▸ **TO DO**
According to the passage on cleaning and transforming data, which external factors can lead to messy data?

Depending on what type of analysis you’re doing, spreadsheets alone may not suffice and you’ll need to delve into data warehouses and coding languages. This may be due to capacity restrictions, inability to perform desired functions, data restrictions, or lack of raw processing power. This is where people typically go from spreadsheets to the realm of Python, SQL, and similar programming languages.

Cleaning Data

Let’s say you’re a teacher or instructor and I give you information on the students you’re teaching next year. It may contain what you’d expect to see, like names, grades in subjects, behavioral notes, emails, GPA, and so on.

That same information may also contain multiple formatting issues, missing values, consistency with capitalization errors, spacing problems, and a slew of countless other formatting issues. If you want to work with the information in the future without questioning your sanity, you’ll have to clean it.

You may not ever work with a coding language in your life or very seldomly do. You may work with coding languages extensively. In either case, the majority of all analysis work is cleaning data; the process of fixing or removing data. Much data and information you deal with isn’t going to be neatly packaged for you. You’ll have to mess with it and package it up yourself to do anything meaningful with it. This process is also extremely time consuming and most of the work needed.

  • In practice, this is often done by specialists, such as data scientists, data engineers, and software architects, rather than the general populace because of data cleaning’s perception as “menial work.”

Cleaning data typically involves one, or more, of steps like so:

  1. Removing duplicates
  2. Filtering outliers
  3. Handling missing (NULL) data
  4. Fixing dates, times, numbers, etc.
  5. Reassigning data types (number, float, text, etc.)
  6. Correcting inconsistencies
  7. Conversions

There’s far more ways to clean it outside of the ones listed above.

Messy data isn’t always your fault either. While human error may lead to messy data, it can also be from external factors such as equipment, outdated information, and issues with software.

Transforming Data

If data cleaning fixes inaccuracies and incompleteness, then data transformation establishes structures for further processing. You completed the quality check on your ingredients and now it’s time to make the dish, to put it non-technically.

  • There’s also data enrichment, but I’m lumping it in with data transformation here.

Data transformation is the land of filters, aggregation, normalization, ETL (Extract, Transform, Load), and ELT (Extract, Load, Transform).

If you didn’t clean the data from before, transforming data takes the messy data and makes it even messier. If you did clean data beforehand, you can safely expect fewer issues down the line.

Let’s say you want to make a cake and you have a recipe. You’ve already ensured the ingredients are the correct ones, but still need to properly utilize those ingredients. There’s plenty of complexity and techniques you could use, so understanding your ingredients and your objective with said ingredients is important. From there, you can identify the techniques you need and evaluate the impact as you finish making the cake.

▸ **DATASET EXCERPT**

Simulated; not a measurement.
{"formula": "Y2Cu(SO4)2(TeO3)2", "space_group": "P-1", "property": "phonon spectrum", "method": {"name": "harmonic phonons by finite displacements in r²SCAN", "program": "The DFT code for the forces and phonopy 4.13 for the interpolation, with our own scripts for the force constants and sums", "known_error": "In our tests of r²SCAN on magnetic insulators, mostly with a U, the highest optical frequency at Γ, without any longitudinal shift, was typically 1% from the measured one and at worst 35% (17 crystals), and the entropy, which lacks the spins' part, up to 22% too low (4)."}, "notes": ["The force constants are from frozen waves at 8 distinct wavevectors, on a superlattice that is at least 10 Å across.", "The LO–TO splitting is from Born charges and ε∞ found by perturbation theory with PBEsol+U, on the crystal as relaxed in PBEsol+U, with a U of 7 eV on Cu, so the longitudinal modes and the highest frequency are less sure than the rest.", "The optical frequencies at Γ are without the shift of the longitudinal modes.", "The sums over the modes are given whether or not the crystal survives to each temperature, and leave out anharmonicity, thermal expansion and the spins' part.", "An instability between the calculated wavevectors could be missed, as could a weak one to a uniform strain.", "The Debye temperature is that of a Debye spectrum with the same mean frequency, and can lie far from the usual one, which rests on the sound waves.", "The dispersion's lines are in the reciprocal axes of the conventional cell, and run from Γ up to the wave that doubles the primitive cell. A point with * is interpolated, which is least sure for the lowest branches, and can make a real mode imaginary. At ζ = 0 the longitudinal modes have their shift for that direction.", "Wavevectors q are in the reciprocal axes of the conventional cell.", "The values leave out spin–orbit coupling.", "The remaining notes are on the crystal's structure and ground state.", "r²SCAN can choose the wrong magnetic order, or give one to a crystal that really has none."], "caution": "The crystal's structure or ground state is in some doubt; see the notes after the results.", "values": {"has_imaginary_modes": false, "highest_frequency_cm-1": 1247, "optical_frequencies_at_gamma_cm-1": [79, 96, 102, 103, 110, 123, 131, 135, 142, 148, 160, 165, 172, 181, 184, 189, 189, 191, 195, 204, 210, 224, 224, 236, 238, 258, 274, 287, 315, 325, 371, 396, 398, 428, 431, 438, 458, 491, 494, 495, 577, 592, 597, 598, 610, 622, 658, 659, 685, 698, 747, 763, 990, 1006, 1050, 1080, 1114, 1121, 1179, 1188], "highest_longitudinal_frequency_at_gamma_cm-1": 1247, "frequencies_at_zone_boundary_cm-1": {"q = (0, 1/2, 1/2)": [40, 55, 60, 88, 90, 104, 109, 112, 123, 132, 140, 141, 152, 155, 159, 168, 172, 174, 189, 192, 194, 195, 196, 221, 224, 229, 239, 253, 258, 285, 286, 326, 329, 369, 395, 402, 429, 431, 437, 455, 490, 492, 519, 577, 592, 597, 607, 613, 624, 660, 668, 687, 699, 763, 765, 990, 1006, 1055, 1081, 1115, 1121, 1179, 1245], "q = (0, 1/2, 0)": [40, 53, 65, 76, 91, 94, 107, 118, 119, 130, 134, 143, 159, 160, 163, 175, 177, 183, 183, 192, 194, 198, 211, 214, 218, 226, 230, 237, 262, 276, 290, 330, 341, 362, 406, 414, 419, 425, 432, 479, 486, 495, 497, 585, 588, 597, 602, 623, 634, 659, 664, 695, 712, 743, 767, 997, 1004, 1080, 1085, 1116, 1122, 1167, 1206], "q = (0, 0, 1/2)": [61, 65, 67, 77, 82, 96, 107, 115, 121, 127, 128, 146, 147, 156, 158, 170, 175, 179, 184, 187, 190, 194, 216, 219, 226, 230, 233, 256, 272, 279, 290, 327, 328, 364, 411, 413, 418, 427, 428, 480, 488, 489, 498, 586, 587, 595, 598, 626, 635, 660, 664, 691, 703, 753, 772, 998, 1004, 1066, 1079, 1113, 1122, 1184, 1217], "q = (1/2, 1/2, 1/2)": [65, 74, 81, 89, 94, 107, 112, 119, 128, 134, 139, 143, 146, 148, 152, 172, 173, 179, 179, 192, 200, 211, 213, 220, 224, 228, 235, 250, 257, 276, 288, 290, 333, 358, 410, 417, 419, 432, 452, 458, 476, 495, 511, 585, 590, 595, 597, 635, 647, 660, 660, 670, 736, 751, 751, 992, 1002, 1050, 1079, 1143, 1165, 1172, 1181], "q = (1/2, 0, 0)": [72, 78, 78, 95, 102, 106, 116, 125, 128, 131, 135, 137, 140, 149, 160, 165, 179, 182, 185, 186, 202, 203, 207, 216, 222, 234, 242, 249, 252, 277, 288, 297, 330, 360, 406, 416, 417, 433, 457, 457, 476, 495, 507, 586, 589, 598, 598, 635, 651, 661, 662, 670, 732, 752, 754, 993, 1002, 1050, 1078, 1138, 1168, 1177, 1179], "q = (1/2, 0, 1/2)": [78, 79, 82, 87, 89, 94, 106, 114, 124, 132, 134, 137, 150, 151, 164, 170, 171, 175, 180, 189, 204, 206, 214, 222, 224, 233, 239, 255, 268, 272, 284, 289, 328, 388, 393, 402, 423, 431, 455, 456, 484, 492, 511, 581, 593, 595, 601, 632, 637, 654, 663, 700, 726, 743, 757, 994, 1000, 1051, 1072, 1141, 1164, 1172, 1190], "q = (1/2, 1/2, 0)": [81, 83, 84, 86, 101, 103, 105, 120, 120, 131, 134, 145, 150, 157, 161, 167, 169, 177, 183, 185, 199, 204, 212, 219, 228, 232, 240, 251, 263, 267, 290, 294, 328, 382, 393, 405, 428, 429, 456, 462, 480, 497, 500, 581, 592, 595, 597, 632, 637, 656, 667, 696, 724, 747, 753, 994, 1000, 1052, 1071, 1147, 1166, 1169, 1183]}, "dispersion_cm-1": {"(ζ, 0, 0)": {"ζ = 0": [0, 0, 0, 79, 97, 102, 103, 110, 123, 132, 135, 142, 149, 160, 165, 177, 182, 184, 189, 191, 192, 197, 204, 214, 224, 233, 236, 238, 273, 274, 313, 317, 325, 371, 396, 398, 428, 431, 458, 459, 493, 494, 504, 578, 592, 597, 598, 618, 622, 659, 666, 698, 726, 747, 763, 990, 1006, 1050, 1080, 1114, 1158, 1179, 1194], "ζ = 1/4*": [44, 48, 69, 90, 101, 101, 109, 114, 123, 130, 135, 140, 144, 153, 162, 173, 176, 183, 187, 193, 196, 199, 202, 214, 225, 233, 235, 252, 271, 277, 288, 305, 332, 368, 400, 405, 424, 432, 455, 462, 482, 494, 508, 582, 592, 596, 599, 624, 634, 661, 663, 688, 732, 745, 761, 991, 1004, 1050, 1080, 1125, 1166, 1174, 1188], "ζ = 1/2": [72, 78, 78, 95, 102, 106, 116, 125, 128, 131, 135, 137, 140, 149, 160, 165, 179, 182, 185, 186, 202, 203, 207, 216, 222, 234, 242, 249, 252, 277, 288, 297, 330, 360, 406, 416, 417, 433, 457, 457, 476, 495, 507, 586, 589, 598, 598, 635, 651, 661, 662, 670, 732, 752, 754, 993, 1002, 1050, 1078, 1138, 1168, 1177, 1179]}, "(0, ζ, 0)": {"ζ = 0": [0, 0, 0, 79, 96, 102, 107, 110, 123, 133, 135, 142, 150, 160, 167, 177, 181, 184, 189, 189, 191, 202, 204, 214, 224, 225, 236, 249, 258, 274, 292, 325, 349, 371, 398, 406, 428, 431, 438, 458, 491, 494, 499, 578, 592, 597, 603, 622, 634, 659, 662, 698, 711, 748, 763, 995, 1006, 1080, 1085, 1114, 1121, 1179, 1195], "ζ = 1/4*": [27, 34, 52, 78, 88, 96, 103, 120, 122, 131, 135, 145, 148, 162, 171, 175, 177, 186, 188, 188, 192, 200, 209, 212, 222, 223, 235, 244, 259, 276, 291, 326, 346, 366, 403, 408, 423, 428, 435, 468, 492, 492, 498, 581, 591, 596, 603, 623, 634, 659, 663, 697, 712, 745, 765, 996, 1005, 1079, 1086, 1115, 1122, 1172, 1202], "ζ = 1/2": [40, 53, 65, 76, 91, 94, 107, 118, 119, 130, 134, 143, 159, 160, 163, 175, 177, 183, 183, 192, 194, 198, 211, 214, 218, 226, 230, 237, 262, 276, 290, 330, 341, 362, 406, 414, 419, 425, 432, 479, 486, 495, 497, 585, 588, 597, 602, 623, 634, 659, 664, 695, 712, 743, 767, 997, 1004, 1080, 1085, 1116, 1122, 1167, 1206]}, "(0, 0, ζ)": {"ζ = 0": [0, 0, 0, 79, 97, 102, 106, 110, 123, 131, 135, 142, 150, 160, 167, 172, 184, 184, 189, 189, 191, 195, 204, 210, 224, 228, 236, 256, 274, 274, 293, 325, 329, 371, 398, 404, 428, 431, 444, 458, 491, 494, 502, 578, 592, 597, 598, 622, 636, 659, 659, 697, 698, 763, 764, 995, 1006, 1062, 1080, 1114, 1121, 1179, 1219], "ζ = 1/4*": [31, 39, 50, 83, 91, 96, 107, 114, 127, 130, 133, 138, 145, 158, 165, 170, 179, 184, 186, 188, 192, 195, 205, 219, 225, 227, 234, 257, 269, 280, 292, 325, 330, 367, 402, 409, 424, 429, 434, 470, 489, 494, 499, 580, 591, 596, 598, 624, 636, 658, 662, 693, 701, 756, 770, 996, 1005, 1064, 1079, 1113, 1122, 1181, 1218], "ζ = 1/2": [61, 65, 67, 77, 82, 96, 107, 115, 121, 127, 128, 146, 147, 156, 158, 170, 175, 179, 184, 187, 190, 194, 216, 219, 226, 230, 233, 256, 272, 279, 290, 327, 328, 364, 411, 413, 418, 427, 428, 480, 488, 489, 498, 586, 587, 595, 598, 626, 635, 660, 664, 691, 703, 753, 772, 998, 1004, 1066, 1079, 1113, 1122, 1184, 1217]}}, "density_of_states": {"bin_width_cm-1": 100, "percent_of_modes": [8, 25, 16, 5, 12, 7, 9, 5, 0, 2, 5, 6, 1]}, "mean_frequency_cm-1": 427, "mean_frequency_by_element_cm-1": {"Y": 177, "Cu": 206, "Te": 185, "S": 684, "O": 476}, "debye_temperature_of_the_mean_frequency_K": 819, "widest_gap_cm-1": 218, "branch_groups": [{"branches": 33, "range_cm-1": [0, 349], "kinetic_energy_percent": {"O": 52, "Y": 18, "Te": 16}}, {"branches": 10, "range_cm-1": [358, 526], "kinetic_energy_percent": {"O": 93}}, {"branches": 12, "range_cm-1": [577, 772], "kinetic_energy_percent": {"O": 85, "S": 11}}, {"branches": 2, "range_cm-1": [990, 1006], "kinetic_energy_percent": {"O": 96}}, {"branches": 2, "range_cm-1": [1050, 1090], "kinetic_energy_percent": {"O": 61, "S": 39}}, {"branches": 4, "range_cm-1": [1113, 1247], "kinetic_energy_percent": {"O": 56, "S": 44}}], "zero_point_energy_meV_per_atom": 79.4, "vibrational_free_energy_meV_per_atom": {"50 K": 79, "100 K": 77, "200 K": 68, "298 K": 51, "600 K": -34, "1000 K": -199}, "vibrational_entropy_J_per_K_mol_atoms": {"50 K": 1.5, "100 K": 5.4, "200 K": 13.2, "298 K": 19.5, "600 K": 33.6, "1000 K": 45.4}, "isochoric_heat_capacity_J_per_K_mol_atoms": {"50 K": 3.3, "100 K": 8.3, "200 K": 14.2, "298 K": 17.6, "600 K": 22.2, "1000 K": 23.8}, "isochoric_specific_heat_at_298_K_J_per_g_K": 0.471, "mean_on_site_force_constant_N_per_m": {"Y": 200, "Cu": 206, "Te": 462, "S": 1230, "O": 301}, "rms_displacement_along_one_axis_at_298_K_Å": {"Y": 0.079, "Cu": 0.085, "Te": 0.08, "S": 0.082, "O": 0.105}, "rms_displacement_along_one_axis_at_0_K_Å": {"Y": 0.037, "Cu": 0.041, "Te": 0.034, "S": 0.042, "O": 0.061}, "rms_displacement_by_axis_at_298_K_Å": {"Y": {"a": 0.079, "b": 0.077, "c": 0.082}, "Cu": {"a": 0.073, "b": 0.097, "c": 0.091}, "Te": {"a": 0.072, "b": 0.083, "c": 0.08}, "S": {"a": 0.085, "b": 0.079, "c": 0.08}, "O": {"a": 0.105, "b": 0.105, "c": 0.105}}}, "structure": {"cell": {"a": 5.162, "b": 7.847, "c": 8.132, "alpha": 62.34, "beta": 74.11, "gamma": 85.26}, "sites": [["Y", "2i", 0.0673, 0.2505, 0.5206], ["Cu", "1a", 0, 0, 0], ["Te", "2i", 0.4925, 0.7279, 0.1528], ["S", "2i", 0.2568, 0.7461, 0.7507], ["O", "2i", 0.1477, 0.5842, 0.7391], ["O", "2i", 0.1415, 0.7436, 0.937], ["O", "2i", 0.1773, 0.9212, 0.5935], ["O", "2i", 0.2528, 0.928, 0.1562], ["O", "2i", 0.2542, 0.56, 0.3885], ["O", "2i", 0.2705, 0.1864, 0.7568], ["O", "2i", 0.4473, 0.2606, 0.2861]], "relaxed_in": "r²SCAN", "starting_structure": "a measured one from the Crystallography Open Database"}, "ground_state": {"method": "r²SCAN", "program": "dft", "energy_above_hull_meV_per_atom": 0, "magnetic_order": "antiferromagnetic"}, "notes_on_the_results": {"notes": ["The zone's boundary is listed only where a wave doubles the cell. The softest mode there has 51% of its kinetic energy on Te, 22% on O, 14% on Y and 11% on Cu.", "The forces are those of its calculated antiferromagnetic order at 0 K.", "The remaining notes are on the crystal's structure and ground state.", "Without a U, the gap in r²SCAN of a compound with moments on an open d shell can be several times too narrow."]}, "run_times": {"this_property": ["r²SCAN single point, 308 runs (spin-polarised): from 54 s (42 atoms, 48 k-points) to 3.7 min (84 atoms, 24 k-points) on 16 vCPUs, summing to 11 h.", "PBEsol+U single point, 3 runs (42 atoms, spin-polarised): from 14 s (18 k-points) to 51 s (80 k-points) on 16 vCPUs (AMD EPYC), summing to 79 s.", "PBEsol+U search for the lowest filling of the orbitals (42 atoms, 8 k-points, spin-polarised, light settings): 59 s on 4 vCPUs (AMD EPYC).", "PBEsol+U relaxation (42 atoms, 18 k-points, spin-polarised, 10 steps): 49 s on 16 vCPUs (AMD EPYC).", "PBEsol+U single point with band energies, 2 runs (42 atoms, 80 k-points, spin-polarised): 59 s (bands at 45 k-points) and 84 s (bands at 87 k-points) on 16 vCPUs (AMD EPYC).", "PBEsol+U DFPT permittivity and Born charges with their ground state (42 atoms, 32 k-points, 32-point k-mesh for the field's response in a reduced basis, spin-polarised): 9.6 min on 32 vCPUs (AMD EPYC).", "phonopy, phonon spectrum and thermal properties from given force constants (21 atoms): 34 s on 4 vCPUs (Intel Xeon).", "phonopy, phonon density of states from given force constants (21 atoms): 13 s on 4 vCPUs (Intel Xeon).", "phonopy, phonon dispersion from given force constants (21 atoms): 2 s on 4 vCPUs (Intel Xeon).", "Together these used 182 vCPU-hours."]}}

▸ **ANSWER BOX**
Equipment, outdated information, and issues with software.